The study quantifies the impact of selection effects on FRB-based cosmological inference and develops a neural network emulator for cosmic DM variance with high accuracy.

Findings

Selection effects have minimal impact on current FRB samples.

Biases could exceed 3σ for future large FRB samples if not modeled.

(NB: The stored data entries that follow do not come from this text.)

Relaxed structures: Fm-3m Al(110) on F-43m BeTe(110)

4 cells of Al(110) on 2 of BeTe(110), with [1-11] along [1-1-2]; the film is strained by +0.4% and +0.4% in the plane and +0.0% along its normal. The learned potential PET-MAD placed the film on the substrate, for up to three pairs of terminations. DFT then relaxed up to 6 Å on each side of the interface, with the rest of the substrate held and the rest of the film rigid, and the same atoms of each slab alone.

The interface (Al36Be20Te20), relaxed in r2SCAN+rVV10:
76
Lattice="3.9915 5.6448 0 -3.9915 5.6448 0 0 0 44.8" pbc="T T F"
Te 0.005 1.301 6.699
Te 0.005 6.946 6.699
Be -1.991 8.058 7.34
Be 2.001 8.058 7.34
Be 0.002 0.013 8.78
Be 0.002 5.658 8.78
Te -1.993 4.237 8.863
Te 1.998 4.237 8.863
Te 0.002 1.399 10.827
Te 0.002 7.044 10.827
Be -1.994 8.457 10.854
Be 1.998 8.457 10.854
Be 0 0 12.824
Te -1.996 4.234 12.824
Te 1.996 4.234 12.824
Be 0 5.645 12.824
Te 0 1.411 14.82
Be -1.996 2.822 14.82
Be 1.996 2.822 14.82
Te 0 7.056 14.82
Be 0 0 16.815
Te -1.996 4.234 16.815
Te 1.996 4.234 16.815
Be 0 5.645 16.815
Te 0 1.411 18.811
Be -1.996 2.822 18.811
Be 1.996 2.822 18.811
Te 0 7.056 18.811
Te -1.997 4.241 20.785
Te 1.994 4.241 20.785
Be -0.001 5.646 20.806
Be 3.99 5.646 20.806
Be -1.998 8.451 22.744
Be 1.994 8.451 22.743
Te -0.002 1.423 22.802
Te -0.002 7.067 22.802
Te -2.002 4.214 24.719
Te 1.99 4.214 24.72
Be -0.007 0.044 24.808
Be -0.007 5.689 24.808
Al -0.028 1.206 26.995
Al -0.033 4.002 26.993
Al -0.027 6.85 26.995
Al -0.033 9.646 26.993
Al -2.026 5.375 28.407
Al 1.966 5.375 28.407
Al -2.026 8.215 28.354
Al 1.965 8.215 28.354
Al -0.029 1.15 29.772
Al -0.03 3.969 29.819
Al -0.029 6.795 29.772
Al -0.03 9.614 29.819
Al -2.025 5.373 31.172
Al 1.967 5.373 31.172
Al -2.025 8.187 31.168
Al 1.966 8.187 31.168
Al -0.029 1.131 32.599
Al -0.029 3.954 32.599
Al -0.029 6.776 32.599
Al -0.029 9.598 32.599
Al -2.027 5.362 34.034
Al 1.965 5.362 34.034
Al -2.026 8.184 34.034
Al 1.965 8.184 34.034
Al -0.03 1.126 35.402
Al -0.03 3.948 35.402
Al -0.03 6.771 35.402
Al -0.03 9.593 35.402
Al -2.026 5.353 36.869
Al 1.966 5.353 36.869
Al -2.026 8.175 36.869
Al 1.966 8.175 36.869
Al -0.03 1.117 38.178
Al -0.03 3.939 38.178
Al -0.03 6.762 38.178
Al -0.03 9.584 38.178

The strained slab of Fm-3m Al(110) alone (Al36), relaxed in r2SCAN+rVV10:
36
Lattice="3.9915 5.6448 0 -3.9915 5.6448 0 0 0 25.6" pbc="T T F"
Al -0.03 1.132 7.155
Al -0.03 3.955 7.155
Al -0.03 6.777 7.155
Al -0.03 9.6 7.155
Al -2.026 5.366 8.502
Al 1.966 5.366 8.502
Al -2.026 8.188 8.502
Al 1.966 8.188 8.502
Al -0.03 1.133 9.936
Al -0.03 3.956 9.936
Al -0.03 6.778 9.936
Al -0.03 9.601 9.936
Al -2.026 5.368 11.332
Al 1.966 5.368 11.332
Al -2.026 8.19 11.332
Al 1.966 8.19 11.332
Al -0.03 1.136 12.794
Al -0.03 3.958 12.794
Al -0.03 6.78 12.794
Al -0.03 9.603 12.794
Al -2.027 5.366 14.229
Al 1.964 5.366 14.229
Al -2.027 8.189 14.229
Al 1.964 8.189 14.229
Al -0.03 1.13 15.597
Al -0.03 3.953 15.597
Al -0.03 6.775 15.597
Al -0.03 9.598 15.597
Al -2.026 5.357 17.064
Al 1.965 5.357 17.064
Al -2.026 8.18 17.064
Al 1.965 8.18 17.064
Al -0.031 1.121 18.372
Al -0.03 3.944 18.372
Al -0.03 6.766 18.372
Al -0.03 9.589 18.372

The neural network emulator enables rapid likelihood evaluations.

Abstract

Fast Radio Bursts (FRBs) have emerged as powerful probes of baryonic matter in the Universe, offering constraints on cosmological and feedback parameters through their extragalactic dispersion measure-redshift (DM$_\mathrm{exgal}$-$z$) relation. However, the observed FRB population is shaped by complex selection effects arising from instrument sensitivity, DM-dependent search efficiency, and FRB source population redshift-evolution. In this work, we quantify the impact of such observational and population selection effects on cosmological inference derived from the conditional distribution $p(\mathrm{DM}_{\mathrm{exgal}}|z)$. Using forward-modeled FRB population simulations, we explore progressively realistic survey scenarios incorporating redshift evolution, luminosity function, and instrument DM selection function. To enable rapid likelihood evaluations, we build a neural-network emulator for the variance in cosmic DM, $\sigma^2[\mathrm{DM}_{\mathrm{cosmic}}(z)]$, trained on $5\times10^4$ baryonification halo-model simulations, achieving $\leq4\%$ accuracy up to $z=4$. We demonstrate that while redshift and DM-dependent selection effects substantially alter the joint distribution $p(\mathrm{DM},z)$, they have a negligible impact on the conditional distribution $p(\mathrm{DM}_{\mathrm{exgal}}|z)$ for current sample sizes. The parameter biases are $\lesssim0.8\sigma$ for $10^2$ FRBs, indicating that conditional analyses are robust for present surveys. However, depending on the survey DM-dependent search efficiency, these biases may exceed $3\sigma$ for $10^4$ FRBs, thus implying that explicit modeling of selection effects will be essential for next-generation samples.